Who Should I Believe? 2018-10-03T09:54:15-04:00

[Jesus surprised at America’s attempt to grow a soul.]

A mean person sent me this on purpose to irritate me and ruin my comfortable scroll through what I should be wearing this fall (white blouses, patterned trousers, ankle boots, in case you were wondering). It’s a picture of a piece of paper and you have to click on it and try to read it as best you can. At the top it says “The Way,” and then under that “A Litany of Confession and Witness: Believing Women.”

It begins with Eve and basically goes through Hannah, Tamar, Mary and on to Anita Hill and Dr. Blasey Ford—the litanist saying what the woman said, and the congregation responding with who it was that believed her. Truly, do click on the link and read through it so that I don’t have to go line by line.

So anyway, I’ve been trying to put my finger on what’s wrong with this particular moment, and I think I’ve discovered it. You are free to disagree with me because this is only a cobbled together hypothesis, but I’m sure I must be on to something. The current political moment is a—as in not—moral. Not immoral necessarily, and certainly not moral, but amoral—not defined by morality one way or the other. And therefore, it is very hard to think theologically, though that is what we all need to try to do.

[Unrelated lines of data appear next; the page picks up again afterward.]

Simulation summary

Crystal, Space group, Case, Theory, Remark, Result
a regular As-As bond near the interface of Al2O3 on As-terminated In0.5Ga0.5As(001), -, "1.2 Å into the In0.5Ga0.5As from interface 2, the lower As-terminated (001) face of In0.5Ga0.5As against Al2O3, total charge 0, reaction: As-As + H2 → As-H + H-As", RPBE, "one path at one site in one model; a higher saddle may be missing; more than one step, with one saddle converged; not checked against measurements", "Ea,fwd 1.20 eV; reverse barrier 0.99 eV"
"aqueous cleavage of the Si-O bond of Si(OH)-O at a corner of the cube Si8O12, whose other corners bear H (a cluster model of SiO2) by F⁻", -, "associative attack at 1 molar etchant, with 3 more water molecules included explicitly", PBE0-D3(BJ)/SMD//B3LYP-D4, this method missed its lab check, ΔGRC relative to isolated reactants (T = 25 °C) 12.2 kJ/mol; Gibbs free energy of the first transition state (Si-F bond formation) relative to the separated reactants at 25 °C 119.0 kJ/mol; Gibbs energy of the addition intermediate at 25 °C measured from the isolated reactants 15.4 kJ/mol; ΔG(isolated reactants → transition state 2) for cleavage of the Si–O bond at 25 °C 66.4 kJ/mol; Gibbs energy ΔG of the post-reactive complex relative to the reactants at infinite separation (25 °C) 22.2 kJ/mol
unfunctionalized TiN(100), -, "ordered monolayer of the thiol C11H24S (R-SH → RS* + ½ H2, R = undecyl), areal density 3.2 nm⁻², 2-molecule supercell", optB88-vdW on rev-vdW-DF2 geometries, this kind of calculation missed its lab check; such changes were mostly too negative; noisy by about 0.05 eV, change in work function after coating (Δφ) 0.76 eV
reaction SiHF2Cl(g) → SiHF2(g) + Cl(g), -, -, ωB97M-V//ωB97X-D3(BJ), not checked against measurements, BDE at 0 K 5.07 eV
gas-phase DEA reaction GeF3I + e⁻ → GeF3 + I⁻, -, -, CCSD(T)//ωB97X-D3(BJ), not checked against measurements, 0 K thermochemical limit for the reaction -0.16 eV
gaseous Ga(EtCp)⁺, -, "doublet, cation of: (ethylcyclopentadienyl)gallium", ωB97X-D3(BJ), -, distance from the Ga centre to the nearest ligand C atom 2.691 Å; center-to-ligand d_max(Ga–C) 2.730 Å
gas-phase protolysis Ir(C2H4)2Cp + N2H4 → Ir(NH2NH)(C2H4)2 + CpH, -, -, transition-state theory with Eckart tunneling on ωB97M-V//ωB97X-D3(BJ), this method missed its lab check on rates, decadic logarithm of the fraction of reactive collisions in the infinite-pressure limit at 100 °C -27.3; decadic logarithm of the fraction of reactive collisions in the infinite-pressure limit at 200 °C -22.8; decadic logarithm of the fraction of reactive collisions in the infinite-pressure limit at 300 °C -19.8; decadic logarithm of the fraction of reactive collisions in the infinite-pressure limit at 400 °C -17.7
amorphous InGaZnO4 (cooled at 270 K/ps), -, "H atom (neighbours Zn at 1.74 Å (which has 3 O), In at 1.91 Å (5 O); nearest O at 2.85 and 2.86 Å) at an O vacancy holding one H (charge 0; as H on metal; the missing O was bonded to 2 In and 2 Zn; nearest metals Zn at 1.9 Å, In at 2.0 Å, In at 2.5 Å, Zn at 2.8 Å and In at 3.5 Å)", DFT (r2SCAN), a learned potential made the glass; this form is never the stable one in HSE06, s contribution to the local spin moment in the PAW sphere 0.007 electrons
clean Ru(0001), -, "reaction Hf(NMe2)4 → C8H23HfN4* + H* (by C-H scission; Hf(NMe2)4 = tetrakis(dimethylamido)hafnium) at a full inhibitor layer of thiophene (bound by thiophene → C4H4S*; 2.5 per nm²), less one molecule per cell,, 10 Pa gas pressure, 1.57 nm² cell", transition-state theory on optB88-vdW//r2SCAN+rVV10, not checked against measurements; assumes that the H is carried off; with estimated vibrations, "common logarithm of the net per-site reaction rate in s⁻¹ at 150 °C, competition from other reactions ignored 4.0; common logarithm of the net per-site reaction rate in s⁻¹ at 250 °C, competition from other reactions ignored 2.4; common logarithm of the net per-site reaction rate in s⁻¹ at 350 °C, competition from other reactions ignored 1.0"
hafnium(IV) oxide, Pca21, "point defect Ta_Hf, spin magnetic moments of 1 and 0 μB in charge states -4 and -5, respectively", hybrid DFT (HSE06), "an unsure charge correction; such barriers missed their lab check, and real ones can be far lower", "electron capture barrier Eb (classical, CCD, initial charge state q = -4) 0.05 eV; Marcus electron-capture barrier, q = -4 0.05 eV"
"aqueous Hf(OH)3-OHf(OH)3 + OH⁻ reaction (Hf–O cleavage, HfO2 cluster model)", -, "1 further explicit water, etchant at 1 mol/L, hydrolysis", ωB97M-V/C-PCM//B3LYP-D4, "this method missed its lab check; the change with temperature is unreliable; the metal has fewer neighbors than in many solids, so may react far more easily than its film; the metal may hold too few waters; with so few waters the separated reactants lie too high, so the etchant seems too reactive; ωB97M-V's barriers on metals are below measured ones; forms with a further bridge, which can be much lower, were left out", log10(k_Eyring/s⁻¹) per bond at 80 °C with 1 mol/L etchant 1.3
amorphous SiO2 with 4.1 OH per nm², -, "reaction O-H* + HfCl4 → O-HfCl3* + HCl at a full inhibitor layer of acetic acid (bound by AcOH + OH* → C2H3O2* + H2O; 3.4 per nm²), 1.45 nm² cell", r2SCAN+rVV10, one patch of a glass that a learned potential made; the slab has a lower form, H–Cl distance of the forming or breaking bond in the activated complex 1.38 Å; Hf–O distance of the forming or breaking bond in the activated complex 2.15 Å; O–H distance of the forming or breaking bond in the activated complex 1.53 Å; Hf–Cl distance of the forming or breaking bond in the activated complex 2.72 Å
"(Al, Ti)-codoped Pbcn HfO2 with 6.25% Al and 3.12% Ti on the cation sublattice and 1.56% compensating vacancies on the O sublattice", -, "zero pressure, one Hf29Al2TiO63 SQS", r2SCAN+rVV10, -, volume per cation site 35.55 Å³
splitting of surface-bound SiH into adsorbed hydrogen and silicon atoms on Mo(110), -, -, harmonic transition-state theory on r2SCAN+rVV10//rev-vdW-DF2, the same calculation in rev-vdW-DF2 missed its lab check on barriers, "base-10 logarithm of the forward reaction rate constant in s⁻¹ at 200 °C 9.3; base-10 logarithm of the forward reaction rate constant in s⁻¹ at 300 °C 9.9; base-10 logarithm of the forward reaction rate constant in s⁻¹ at 400 °C 10.4; log10 of the reverse rate constant in s⁻¹ at 300 °C, per site at unit coverages 6.7"
amorphous In-Ga-Zn-O (In:Ga:Zn = 5:1:3), -, "O atom (bonded to 2 In and 2 Zn; 3.29 Å from the defect) at an O vacancy (charge +2; the missing O was bonded to 3 In and 1 Ga; nearest metals In at 2.3 Å, In at 2.3 Å, Ga at 2.5 Å, In at 2.6 Å and In at 3.4 Å)", HSE06 on r2SCAN geometries, such values missed their lab check; a learned potential made the glass, nuclear quadrupole coupling constant C_Q of ¹⁷O -3.23 MHz
single gas-phase pair of neutral Hf and W atoms, -, "lowest electronic state located, positive if the negative end points away from W", scalar-relativistic r2SCAN, -, dipole moment with the atoms 1.5 Å apart -0.77 D; dipole moment with the atoms 1.6 Å apart -1.57 D; dipole moment with the atoms 1.8 Å apart -1.60 D; dipole moment with the atoms 2 Å apart -1.08 D; dipole moment with the atoms 2.2 Å apart -0.82 D
reactant complex (RC) of HN(CH3)2(g) + cyclo[OSiH2OSiH2OSiH2OSiH2](g) → CH3N(CH3)SiH2OSiH2OSiH2OSiH2OH(g), -, singlet; second reactant: a molecular model of a siloxane ring of four Si; surface modeled: silica, r2SCAN-D4//ωB97X-D3(BJ), not checked against measurements, 298 K enthalpy referenced to the isolated reactants -31.3 kJ/mol
(OH + H)/Si(100)-(2×1) with one pair on every dimer and all pairs oriented alike along the row, -, "band of the bend of OH bonded to Hf and Si (one mode per cell) at the reacting site after the step O-H* + HfCl4 → O-HfCl3* + HCl, in-plane cell area of 1.2 nm²", rev-vdW-DF2, the product may have lower forms, harmonic vibrational frequency 1030 cm-1
amorphous Si3N4 with 4.3 NH2 and 4.3 NH per nm², -, "reaction C6H4N3* + H* → benzotriazole at a full inhibitor layer of benzotriazole (bound by benzotriazole + NH2* → C6H4N3* + NH3; 3.4 per nm²), 1.16 nm² cell", HSE06-D3(BJ)//r2SCAN+rVV10, r2SCAN+rVV10 missed its lab check on layers' densities and losses; its edge-sharing tetrahedra may be unusually reactive; one patch of a glass that a learned potential made; the slab has a lower form, "ΔE_rxn (adsorbed products) 3.39 eV; reaction energy after desorption of the gaseous product 3.89 eV; byproduct desorption energy, E_des 0.51 eV"
Cl atom elimination from CoCl(CO)3 upon gas-phase electron capture to leave the Co(CO)3⁻ anion, -, -, PBE0-D3(BJ)//ωB97X-D3(BJ), not checked against measurements; the double hybrid and the other functionals disagree; a ground state's spin is unsure, 0 K thermochemical limit for the reaction 1.94 eV
clean W(110), -, "MoO2Cl2 adsorbed on a full inhibitor layer of acetylacetone (enol) (bound by Hacac → C5H7O2* + ½ H2; 2.7 per nm²), A = 1.48 nm² per cell", transition-state theory on rev-vdW-DF2//r2SCAN+rVV10, not checked against measurements; it binds more strongly between the inhibitors; with estimated vibrations, decadic logarithm of the molecular desorption rate constant in s⁻¹ at 250 °C 12.8
"bare Cu(111) versus methylated amorphous SiO2 (a model of SiOCH), with 2.8 Si-CH3 and 1.4 OH per nm²", -, "initial uptake of bis(ethylcyclopentadienyl)ruthenium after the inhibitor 1-octanethiol (100 Pa; a layer with a one-molecule gap in each cell wherever it stays), precursor at 10 Pa", transition-state theory on r2SCAN+rVV10 (no better than guessing on published processes), "this method missed its lab check on sticking probabilities; first steps on ideal surfaces, not a film's selectivity; one patch of a glass that a learned potential made; the limits are for a further step that takes 1 s or no time; the slab may have a lower form; this approach missed its lab check on selectivity; uptake on Cu(111) is rough; uptake on SiOCH may be too high", minimum log10 ratio of the uptake rate on Cu(111) to that on SiOCH at 150 °C -22.7; minimum log10 ratio of the uptake rate on Cu(111) to that on SiOCH at 250 °C -15.8; upper limit of log10(R_Cu(111)/R_SiOCH) for uptake at 150 °C -7.3; upper limit of log10(R_Cu(111)/R_SiOCH) for uptake at 250 °C -6.6
gas-phase DEA reaction RuBr(CO)3 + e⁻ → Ru(CO)3 + Br⁻, -, -, ωB97M-V//ωB97X-D3(BJ), not checked against measurements, 0 K thermochemical limit for the reaction -0.12 eV
diamond-cubic germanium, -, "S_Ge-H_i associate, at the measured lattice, charge +1, atom: Ge with 1 S at 2.39 Å and 3 Ge at 2.43 to 2.47 Å, 2.4 Å from the defect", HSE06 ΔSCF on r2SCAN geometries, such values missed their lab check; one k-point can split like atoms by about 0.3 eV, ΔEB(Ge 2p) relative to the perfect crystal 0.81 eV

To say it another way, what is going on in the political sphere is not Christian—and I mean that descriptively, not judgmentally. The #metoo movement rose up and took off in the secular world. One day we all woke up and women were able to say that powerful men had done unspeakable things to them, and for the first time in, well, biblical ages, those men lost their jobs. It was extraordinary. And continues on being unparalleled in human history. This movement, as it should be, is now even in the church. Powerful well-known pastors who many thought unimpeachable turned out to be mortal, sinful, bad, and then without jobs. And certainly this has been morally good. When you have hurt and violated someone, for justice to be done in a human context, that is a moral good.

But the movement itself is secular, and as it rolls along day by day, it continues to be a secular, and now political movement that isn’t necessarily bound by the confines of moral thinking. It can’t be because Americans haven’t been thinking and acting morally for quite some time now. When Brett Kavanaugh was drinking and footballing his way through the 80s and Dr. Ford was a young person hanging about at various parties, not a soul was thinking about the morality of it all. Watch any movie from the 80s, as I have been doing for the last decade trying to catch up, and you don’t toddle off to bed musing deeply on goodness, truth, beauty, justice, and certainly not God. You have just watched two hours of carousing and sex with weird grainy camera angles. To try to read any moral sense backwards to that period feels vaguely anachronistic, like being shocked about sexism in the Middle Ages. Really? For more than half a century, Americans believed with their whole hearts, souls, and minds that sex was free and consequence-less, especially if you could get rid of the baby.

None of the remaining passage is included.